The Maremma is an area in Italy, consisting of part of southern Tuscany (partly coincident with the province of Grosseto) and part of northern Lazio (in the province of Viterbo on the border of the region).

The poet Dante Alighieri in his Divina Commedia places the Maremma between Cecina and Corneto, the former name of Tarquinia.

Non han sì aspri sterpi nè sì folti
quelle fiere selvagge che 'n odio hanno
tra Cecina e Corneto i luoghi colti.

It was traditionally populated by the Butteri, cattle-breeders who until recently used horses with a distinctive style of saddle. Once unhealthy because of its many marshes, the Maremma was drained during the fascist regime and re-populated with people coming from other Italian regions, notably from Veneto.

Endowed with significant natural and environmental resources, the Maremma is today one of the best tourist destinations in Italy, a region where ancient traditions have survived and Tuscan culture is preserved. It is being promoted as a destination for agritourism.

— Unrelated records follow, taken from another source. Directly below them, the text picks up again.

Relaxed structures from a DFT study of an adlayer of atomic F on Mo(321)

They can include metastable forms and reference structures, such as a clean host or a free molecule. Learned potentials proposed many of the starting structures, and made any amorphous part.

A slab (F8Mo66), relaxed in rev-vdW-DF2 with the first 30 atoms held:
74
Lattice="9.9571 0 0 -1.9914 11.1768 0 0 0 25" pbc="T T F"
Mo 0 0 6
Mo 7.966 1.863 6
Mo 5.974 3.726 6
Mo 3.983 5.588 6
Mo 1.991 7.451 6
Mo 0 9.314 6
Mo 2.987 0.532 6.841
Mo 0.996 2.395 6.841
Mo 8.961 4.258 6.841
Mo 6.97 6.121 6.841
Mo 4.978 7.983 6.841
Mo 2.987 9.846 6.841
Mo 5.974 1.065 7.683
Mo 3.983 2.927 7.683
Mo 1.991 4.79 7.683
Mo 0 6.653 7.683
Mo 7.966 8.516 7.683
Mo 5.974 10.379 7.683
Mo 8.961 1.597 8.525
Mo 6.97 3.46 8.525
Mo 4.978 5.322 8.525
Mo 2.987 7.185 8.525
Mo 0.996 9.048 8.525
Mo -0.996 10.911 8.525
Mo 3.983 0.266 9.366
Mo 1.991 2.129 9.366
Mo 0 3.992 9.366
Mo 7.966 5.854 9.366
Mo 5.974 7.717 9.366
Mo 3.983 9.58 9.366
Mo 6.992 0.813 10.209
Mo 4.997 2.674 10.214
Mo 3.007 4.54 10.215
Mo 1.018 6.397 10.226
Mo -0.972 8.255 10.227
Mo 6.995 10.123 10.221
Mo 0.041 1.305 11.055
Mo 8.003 3.173 11.058
Mo 6.013 5.044 11.061
Mo 4.021 6.909 11.093
Mo 2.04 8.756 11.113
Mo 0.048 10.614 11.078
Mo 2.982 1.883 11.848
Mo 4.979 0.018 11.863
Mo 0.991 3.739 11.868
Mo -0.996 5.609 11.874
Mo 6.978 7.472 11.867
Mo 4.989 9.33 11.872
Mo 7.947 0.483 12.748
Mo 5.956 2.337 12.746
Mo 3.965 4.161 12.753
Mo 1.945 6 12.766
Mo -0.064 7.905 12.778
Mo 7.93 9.803 12.763
Mo 1.008 1.126 13.438
Mo 8.963 2.986 13.438
Mo 6.958 4.851 13.443
Mo 4.995 6.662 13.466
Mo 3.047 8.626 13.549
Mo 1.014 10.514 13.486
Mo 3.989 1.551 14.368
Mo 1.997 3.41 14.373
Mo -0.028 5.253 14.38
Mo 7.919 7.125 14.384
Mo 6.007 9.046 14.368
Mo 4.024 10.885 14.367
F 3.134 6.852 14.692
F 1.09 8.756 14.665
F 5.169 0.807 15.906
F 3.133 2.626 15.918
F 1.16 4.514 15.91
F -0.839 6.388 15.905
F 7.115 8.235 15.926
F 5.218 10.172 15.914

A slab (F12Mo66), relaxed in rev-vdW-DF2 with the first 30 atoms held:
78
Lattice="9.9571 0 0 -1.9914 11.1768 0 0 0 25" pbc="T T F"
Mo 0 0 6
Mo 7.966 1.863 6
Mo 5.974 3.726 6
Mo 3.983 5.588 6
Mo 1.991 7.451 6
Mo 0 9.314 6
Mo 2.987 0.532 6.841
Mo 0.996 2.395 6.841
Mo 8.961 4.258 6.841

Relaxed structures: P4/mmm BaNb7O9(001) on Pmna PdP2O6(010)

3 cells of BaNb7O9(001) on 1 of PdP2O6(010), with [100] along [001]; the film is strained by −0.2% and −1.0% in the plane and +0.5% along its normal. The learned potential PET-MAD placed the film on the substrate, for up to three pairs of terminations. DFT then relaxed up to 6 Å on each side of the interface, with the rest of the substrate held and the rest of the film rigid, and the same atoms of each slab alone.

The interface (3 Ba, 21 Nb, 87 O, 20 P and 10 Pd atoms), relaxed in r2SCAN+rVV10:
141
Lattice="4.148 0 0 0 12.543 0 0 0 50.4" pbc="T T F"
O 3.577 1.114 6.741
O 2.644 5.205 6.814
O 1.051 3.144 6.877
P 0.037 2.129 7.591
P 2.053 4.141 7.622
O 3.125 3.135 8.257
O 0.863 1.599 8.799
O 1.225 4.637 8.843
Pd 2.007 6.159 9.744
Pd 0.08 0.106 9.751
O 2.776 7.687 10.881
O 3.44 11.132 10.889
O 3.34 1.437 10.985
O 2.895 4.84 11.002
O 1.038 3.137 11.317
O 1.035 9.409 11.284
P 4.144 2.166 12.021
P 2.08 4.105 12.025
P 2.069 8.413 11.979
P 0.002 10.401 11.982
O 3.108 9.408 12.675
O 3.111 3.134 12.756
O 0.767 1.421 13.059
O 1.307 4.851 13.059
O 1.307 7.692 13.059
O 0.767 11.122 13.059
Pd 0 0 14.236
Pd 2.074 6.271 14.236
O 3.381 1.421 15.414
O 2.841 4.851 15.414
O 2.841 7.692 15.414
O 3.381 11.122 15.414
O 1.037 3.136 15.761
O 1.037 9.407 15.761
P 0 2.156 16.465
P 2.074 4.116 16.465
P 2.074 8.427 16.465
P 0 10.387 16.465
O 3.111 3.136 17.168
O 3.111 9.407 17.168
O 0.767 1.421 17.515
O 1.307 4.851 17.515
O 1.307 7.692 17.515
O 0.767 11.122 17.515
Pd 0 0 18.692
Pd 2.074 6.271 18.692
O 3.381 1.421 19.87
O 2.841 4.851 19.87
O 2.841 7.692 19.87
O 3.381 11.122 19.87
O 1.037 3.136 20.217
O 1.037 9.407 20.217
P 0 2.156 20.921
P 2.074 4.116 20.921
P 2.074 8.427 20.921
P 0 10.387 20.921
O 3.111 3.136 21.624
O 3.111 9.407 21.624
O 0.767 1.421 21.971
O 1.307 4.851 21.971
O 1.307 7.692 21.971
O 0.767 11.122 21.971
Pd 0 0 23.148
Pd 2.074 6.271 23.148
O 2.841 7.683 24.321
O 3.374 11.137 24.324
O 3.398 1.403 24.364
O 2.822 4.871 24.369
O 1.032 9.41 24.614
O 1.038 3.135 24.696
P 0.006 2.153 25.414
P 2.067 4.117 25.417
P 2.057 8.434 25.358
P 0.006 10.383 25.361
O 3.111 3.134 26.116
O 3.105 9.408 26.064
O 1.27 7.728 26.414
O 0.788 11.085 26.423
O 0.743 1.46 26.517
O 1.329 4.804 26.522
Pd 4.076 12.536 27.647
Pd 2.115 6.283 27.654
O 2.848 7.742 28.89
O 3.31 11.096 28.887
O 1 9.416 29.286
P 2.038 8.408 29.944
P 4.114 10.429 29.947
O 3.073 9.419 30.714
O 1.428 7.588 31.033
O 0.577 11.242 31.038
Ba 3.526 7.335 32.865
Ba 2.627 11.436 32.907
O 0.997 1.163 33.276
Ba 3.023 3.125 33.252
O 0.915 5.086 33.27
O 0.938 9.416 33.324
O 3.023 1.049 35.222
O 3.032 5.193 35.222
O 0.932 7.299 35.228
O 3.022 9.398 35.239
O 0.966 11.495 35.232
Nb 0.943 1.022 35.253
O 0.951 3.124 35.253
Nb 0.964 5.227 35.257
Nb 0.949 9.397 35.263
Nb 3.022 1.035 37.316
Nb 0.952 3.123 37.337
Nb 3.028 5.215 37.314
Nb 0.951 7.302 37.34
Nb 3.025 9.397 37.32
Nb 0.951 11.488 37.342
O 3.026 3.124 37.374
O 3.025 7.304 37.381
O 3.025 11.488 37.382
Nb 0.953 1.035 39.424
Nb 0.953 5.216 39.424
Nb 0.953 9.397 39.424
O 3.025 1.032 39.459
O 0.947 3.127 39.457
O 3.025 5.213 39.459
O 0.947 7.308 39.457
O 3.025 9.394 39.459
O 0.947 11.489 39.457
O 3.026 3.126 41.48
O 3.026 7.307 41.48
O 3.026 11.488 41.48
Nb 3.025 1.035 41.65
Nb 3.025 5.216 41.65
Nb 3.025 9.397 41.65
Nb 0.953 3.114 41.653
Nb 0.953 7.295 41.653
Nb 0.953 11.476 41.653
Nb 0.954 1.041 43.557
Nb 0.954 5.222 43.557
Nb 0.954 9.403 43.557
O 3.024 1.035 43.688
O 0.949 3.127 43.686
O 3.024 5.216 43.688
O 0.949 7.308 43.686
O 3.024 9.397 43.688
O 0.949 11.489 43.686

The strained slab of P4/mmm BaNb7O9(001) alone (3 Ba, 21 Nb and 27 O atoms), relaxed in r2SCAN+rVV10:
51
Lattice="4.148 0 0 0 12.543 0 0 0 24" pbc="T T F"
O 0.936 1.031 6.771
O 0.936 5.212 6.771
O 0.936 9.393 6.771
Ba 3.009 3.119 6.898
Ba 3.009 7.3 6.898
Ba 3.009 11.481 6.898
Nb 0.935 1.03 8.829
O 3.009 1.03 8.75
O 0.935 3.12 8.758
Nb 0.935 5.211 8.829
O 3.009 5.21 8.75
O 0.935 7.301 8.758
Nb 0.935 9.392 8.829
O 3.009 9.392 8.75
O 0.935 11.482 8.758
Nb 3.009 1.029 10.854
Nb 0.935 3.12 10.878
O 3.009 3.12 10.901
Nb 3.009 5.21 10.854
Nb 0.935 7.301 10.878
O 3.009 7.301 10.901
Nb 3.009 9.391 10.854
Nb 0.935 11.481 10.878
O 3.009 11.482 10.901
Nb 0.937 1.031 12.951
O 3.009 1.028 12.985
O 0.931 3.123 12.984
Nb 0.937 5.212 12.951
O 3.009 5.209 12.985
O 0.931 7.304 12.984
Nb 0.937 9.393 12.951
O 3.009 9.39 12.985
O 0.931 11.485 12.984
O 3.011 3.122 15.006
O 3.011 7.303 15.006
O 3.011 11.484 15.006
Nb 3.01 1.031 15.176
Nb 0.937 3.11 15.179
Nb 3.01 5.212 15.176
Nb 0.937 7.291 15.179
Nb 3.01 9.393 15.176
Nb 0.937 11.472 15.179
Nb 0.938 1.037 17.084
Nb 0.938 5.218 17.084
Nb 0.938 9.399 17.084
O 3.008 1.03 17.215
O 0.934 3.123 17.212
O 3.008 5.212 17.215
O 0.934 7.303 17.212
O 3.008 9.393 17.215
O 0.934 11.485 17.212

The interface (3 Ba, 21 Nb, 87 O, 20 P and 10 Pd atoms), relaxed in r2SCAN+rVV10:
141
Lattice="4.148 0 0 0 12.543 0 0 0 50.4" pbc="T T F"
O 3.577 1.114 6.886
O 1.051 3.144 7.021
O 2.644 5.205 6.959
P 0.037 2.129 7.735
P 2.053 4.141 7.766
O 3.125 3.135 8.402
O 0.863 1.599 8.943
O 1.225 4.637 8.988
Pd 0.08 0.106 9.895
Pd 2.007 6.159 9.889
O 2.776 7.687 11.026
O 3.44 11.132 11.033
O 3.34 1.437 11.13
O 2.895 4.84 11.146
O 1.035 9.409 11.429
O 1.038 3.137 11.461
P 2.069 8.413 12.124
P 0.002 10.401 12.127
P 4.144 2.166 12.166
P 2.08 4.105 12.169
O 3.108 9.408 12.819
O 3.111 3.134 12.9
O 0.767 1.421 13.204
O 1.307 4.851 13.204
O 1.307 7.692 13.204
O 0.767 11.122 13.204
Pd 0 0 14.381
Pd 2.074 6.271 14.381
O 3.381 1.421 15.558
O 2.841 4.851 15.558
O 2.841 7.692 15.558
O 3.381 11.122 15.558
O 1.037 3.136 15.906
O 1.037 9.407 15.906
P 0 2.156 16.609
P 2.074 4.116 16.609
P 2.074 8.427 16.609
P 0 10.387 16.609
O 3.111 3.136 17.312
O 3.111 9.407 17.312
O 0.767 1.421 17.66
O 1.307 4.851 17.66
O 1.307 7.692 17.66
O 0.767 11.122 17.66
Pd 0 0 18.837
Pd 2.074 6.271 18.837
O 3.381 1.421 20.014
O 2.841 4.851 20.014
O 2.841 7.692 20.014
O 3.381 11.122 20.014
O 1.037 3.136 20.362
O 1.037 9.407 20.362
P 0 2.156 21.065
P 2.074 4.116 21.065
P 2.074 8.427 21.065
P 0 10.387 21.065
O 3.111 3.136 21.768
O 3.111 9.407 21.768
O 0.767 1.421 22.116
O 1.307 4.851 22.116
O 1.307 7.692 22.116
O 0.767 11.122 22.116
Pd 0 0 23.293
Pd 2.074 6.271 23.293
O 3.395 1.405 24.503
O 2.828 4.873 24.51
O 2.841 7.689 24.459
O 3.365 11.134 24.461
O 1.04 3.137 24.828
O 1.027 9.412 24.757
P 0.009 2.155 25.547
P 2.054 8.435 25.495
P 4.146 10.384 25.499
P 2.069 4.117 25.552
O 3.099 9.409 26.205
O 3.113 3.135 26.251
O 1.262 7.718 26.541
O 0.751 1.458 26.645
O 0.784 11.096 26.554
O 1.325 4.806 26.653
Pd 2.09 6.291 27.784
Pd 4.082 12.537 27.77
O 2.818 7.737 28.993
O 3.297 11.12 28.98
O 0.98 9.428 29.358
P 2.029 8.44 30.043
P 4.078 10.419 30.039
O 3.052 9.433 30.791
O 1.308 7.61 31.058
O 0.647 11.252 31.054
O 0.96 1.072 33.142
O 3.046 3.16 33.118
O 0.985 5.249 33.141
Nb 0.972 3.162 33.204
O 3.097 7.335 33.162
Nb 1.032 7.354 33.155
O 0.973 9.431 33.182
Nb 0.914 11.508 33.154
O 2.997 11.526 33.161
Nb 3.047 3.159 35.144
Nb 0.96 1.073 35.171
Nb 0.984 5.234 35.172
Nb 3.053 7.339 35.178
Nb 0.972 9.427 35.187
Nb 3.044 11.522 35.177
O 3.035 1.072 35.3
O 3.057 5.247 35.301
O 3.046 9.431 35.311
O 0.968 1.071 37.343
Nb 0.972 3.16 37.344
O 3.046 3.159 37.334
O 0.973 5.249 37.343
Nb 0.98 7.339 37.337
O 3.052 7.335 37.348
Nb 0.964 11.524 37.337
O 3.04 11.528 37.347
O 0.97 9.432 37.352
O 3.047 1.069 39.378
O 3.047 5.25 39.378
O 3.047 9.431 39.378
Nb 0.974 1.068 39.467
Nb 3.047 3.159 39.468
Nb 0.974 5.249 39.467
Nb 3.047 7.34 39.468
Nb 0.974 9.43 39.467
Nb 3.047 11.521 39.468
Nb 0.973 3.163 41.47
Nb 0.973 7.344 41.47
Nb 0.973 11.525 41.47
O 0.971 1.071 41.578
O 3.047 3.165 41.579
O 0.971 5.252 41.578
O 3.047 7.346 41.579
O 0.971 9.433 41.578
O 3.047 11.527 41.579
Ba 3.049 1.073 43.43
Ba 3.049 5.254 43.43
Ba 3.049 9.435 43.43
O 0.967 3.162 43.527
O 0.967 7.343 43.527
O 0.967 11.524 43.527

The strained slab of P4/mmm BaNb7O9(001) alone (3 Ba, 21 Nb and 27 O atoms), relaxed in r2SCAN+rVV10:
51
Lattice="4.148 0 0 0 12.543 0 0 0 24" pbc="T T F"
O 0.973 1.067 6.835
O 3.047 3.157 6.818
O 0.973 5.248 6.835
O 3.047 7.338 6.818
O 0.973 9.429 6.835
O 3.047 11.519 6.818
Nb 0.973 3.157 6.931
Nb 0.973 7.338 6.931
Nb 0.973 11.519 6.931
Nb 3.047 3.156 8.845
Nb 3.047 7.337 8.846
Nb 3.049 11.518 8.846
Nb 0.973 1.064 8.871
Nb 0.973 5.243 8.871
Nb 0.973 9.425 8.871
O 3.047 1.066 8.99
O 3.047 5.247 8.99
O 3.047 9.428 8.991
O 0.972 1.067 11.029
Nb 0.973 3.157 11.038
O 3.047 3.157 11.022
O 0.972 5.248 11.029
Nb 0.973 7.338 11.039
O 3.047 7.338 11.022
O 0.972 9.429 11.029
Nb 0.973 11.519 11.038
O 3.047 11.519 11.022
O 3.047 1.066 13.063
O 3.047 5.247 13.063
O 3.047 9.428 13.063
Nb 0.974 1.065 13.153
Nb 3.047 3.156 13.153
Nb 0.974 5.246 13.153
Nb 3.047 7.337 13.153
Nb 0.974 9.427 13.153
Nb 3.047 11.518 13.153
Nb 0.973 3.16 15.155
Nb 0.973 7.341 15.155
Nb 0.973 11.522 15.155
O 0.971 1.068 15.263
O 3.047 3.162 15.265
O 0.971 5.249 15.263
O 3.047 7.343 15.265
O 0.971 9.43 15.263
O 3.047 11.524 15.265
Ba 3.049 1.07 17.116
Ba 3.049 5.251 17.116
Ba 3.049 9.432 17.116
O 0.967 3.159 17.212
O 0.967 7.34 17.212
O 0.967 11.521 17.212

The village Scansano lies within the Maremma and is noted for Morellino di Scansano wine, which is vinted from Morellino grapes grown locally.

Montecucco and Monteregio are two other very popular DOC wines produced in the Maremma.

The Maremma can be divided into 5 main areas, each with its own characteristics and attractions.

  • Alta Maremma (Upper Maremma) is the northern part of the Maremma region, right on the border with the Province Siena. This interesting area is characterised by the many beautiful hilltop villages (Civitella Marittima, Roccastrada, Roccatederighi, Sassofortino, Monte Massi, Massa Marittima, Cinigiano, Campagnatico, Pari), which remind of the hilltop towns of the Siena area.
  • The heart of the Maremma Grosseto can be considered the capital of the Maremma. The area around Grosseto and the coast, with Marina di Grosseto, Castiglione della Pescaia and the small villages that lie in the plain between the city and the coast, represents the heart of the Tuscan Maremma.
  • The hills of the Upper Maremma The hills the Maremma can be divided into three areas: the area del Tufo (literally, "the tuff area"), the Colline Metallifere (literally, "the hills that produce metals") and the internal hills on the border with the Siena region. This is the heart of the Etruscan Empire.
  • The coast, the beaches and the sea of the Tuscan Maremma The Maremma includes 160 km of shoreline. The stretches of sandy and rocky coastline allow all sea lovers to find the perfect place for them. Moreover, the vast pine tree forests which border the beaches of the Maremma are a real naturalistic treasure and so are the few areas where the lagoon and swamp ecosystems have survived urbanization, reclamation or simple draining, such as the nature reserve of the Diaccia Botrona near Castiglione della Pescaia.
  • The metalliferous hills : The Colline Metallifere (literally, the metalliferous hills or the hills which produce metals) have always been the industrious heart of the Maremma and some places still point to times when the life on these hills was much harder. As their name says, the soil of these hills, which spread from the border with the province of Siena to the Gulf of Follonica, are rich in minerals and mines have been excavated for centuries in search of iron, copper, lead, zinc, pyrites and silver. The main town is Massa Marittima.